Instructions to follow: Return exactly the lines of the records below, starting at the line that contains "Y$_2$CoGa$_8$ & P4/mmm" and ending at the line that contains "Ba3Al2Si2 & Immm", with both of those lines kept.

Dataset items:
:::::

Calculated properties

Crystal & Symmetry & System & Theory & Volume per atom [A^3/atom] & observed \\
\hline
Y$_2$CoGa$_8$ & P4/mmm & +2.4% isotropic strain within the (110) plane & MACE-MPA-0 (machine-learned potential) & 18.9 & - \\
CuFe2Co2Ni7 & P-4m2 & - & vdW-DF-cx & 10.6 & - \\
La$_2$MnSb$_4$ & P-4m2 & - & PET-OMat-S (machine-learned potential) & 29.2 & - \\
GeSi$_5$N$_8$ & I-4 & +0.75% axial strain in the [110] direction & GFN1-xTB (tight binding) & 10.7 & - \\
Ba3Al2Si2 & Immm & - & PBEsol & 30.3 & volume 29.86 Å³/atom (diffraction) \\
CuBiAsCl & R3m & - & MACE-MPA-0+D3(BJ) (machine-learned potential) & 26.8 & - \\
BaAl2ZrSe6 & I-42m & - & PBE & 23.9 & - \\
TaMoN$_2$Br$_2$ & P-6m2 & - & PBE+D3(BJ) & 15.0 & - \\
ScGaN$_2$ & R-3m & - & PBEsol & 10.3 & - \\
Ba$_2$ZrTiSe$_6$ & Pmm2 & - & PBE & 28.1 & - \\
CoPt3Ge4 & Pm & +0.75% biaxial strain in the (001) plane & r2SCAN & 15.6 & - \\
C & Fd-3m & -0.5% biaxial strain in the (001) plane & LCBOP (force field) & 5.6 & unstrained C (Fd-3m): volume 5.67 Å³/atom (diffraction) \\
titanium(IV) sulfide (TiS$_2$) & P-3m1 & - & PBE+D3(BJ) & 17.9 & volume 19.14 Å³/atom (diffraction) \\
Na$_4$FeO$_3$ & Cc & +2% axial strain in the [001] direction & PET-OMat-S (machine-learned potential) & 15.6 & unstrained Na4FeO3 (Cc): volume 14.99 Å³/atom (diffraction) \\
L10 AuAg & P4/mmm & -0.5% isotropic strain within the (100) plane & PBE & 17.7 & - \\
PbZnTe$_2$ & P-6m2 & - & rev-vdW-DF2 & 37.6 & - \\
tungsten mononitride (WN) & P6$_3$mc & - & RPBE & 12.0 & WN (P-6m2): volume 10.23 Å³/atom (diffraction) \\
Ga4NAs2Sb & Pmm2 & - & r2SCAN & 20.8 & - \\
Mg$_3$Se$_2$Te & P3m1 & -0.75% isotropic strain within the (0001) plane & WC & 28.6 & - \\
Ga$_3$NPAs & Cm & - & PBEsol & 17.5 & - \\
ScLuO$_3$ & P3m1 & - & PBE & 12.0 & - \\
TaNb$_2$N$_3$ & P-6m2 & - & PET-OMat-S (machine-learned potential) & 11.1 & - \\
InGaAlP$_3$ & P3m1 & - & r2SCAN & 22.1 & - \\
NaLiMn$_2$O$_4$ & P2 & -1% axial strain in the [001] direction & SevenNet-0+D3(BJ) (machine-learned potential) & 10.3 & - \\
hafnium titanate (HfTiO$_4$) & I4$_1$/amd & - & PBEsol & 12.0 & - \\
Ba2ZrSnO6 & P4/mmm & +1% uniaxial strain along [100] & r2SCAN & 14.6 & - \\
Pb2NbSnO6 & P4/mmm & - & SevenNet-l3i5 (machine-learned potential) & 14.0 & - \\
hafnium mononitride (HfN) & P6$_3$/mmc & -1% isotropic strain within the (0001) plane & PET-MAD-S 1.6 (machine-learned potential) & 11.3 & unstrained HfN (Fm-3m): volume 11.53 Å³/atom (diffraction) \\
Sc6HgAlC2 & P4/mmm & -2.25% biaxial strain in the (001) plane & PBEsol & 17.3 & - \\
MgCu2-type ZrV$_2$ & - & - & PBEsol & 15.9 & volume 17.23 Å³/atom (diffraction) \\
SrGeF$_2$I$_2$ & R-3m & - & LDA & 24.6 & - \\
Cd2Zn3Se4Te & Imm2 & - & revPBE & 28.8 & - \\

:::::

Written response:
Y$_2$CoGa$_8$ & P4/mmm & +2.4% isotropic strain within the (110) plane & MACE-MPA-0 (machine-learned potential) & 18.9 & - \\
CuFe2Co2Ni7 & P-4m2 & - & vdW-DF-cx & 10.6 & - \\
La$_2$MnSb$_4$ & P-4m2 & - & PET-OMat-S (machine-learned potential) & 29.2 & - \\
GeSi$_5$N$_8$ & I-4 & +0.75% axial strain in the [110] direction & GFN1-xTB (tight binding) & 10.7 & - \\
Ba3Al2Si2 & Immm & - & PBEsol & 30.3 & volume 29.86 Å³/atom (diffraction) \\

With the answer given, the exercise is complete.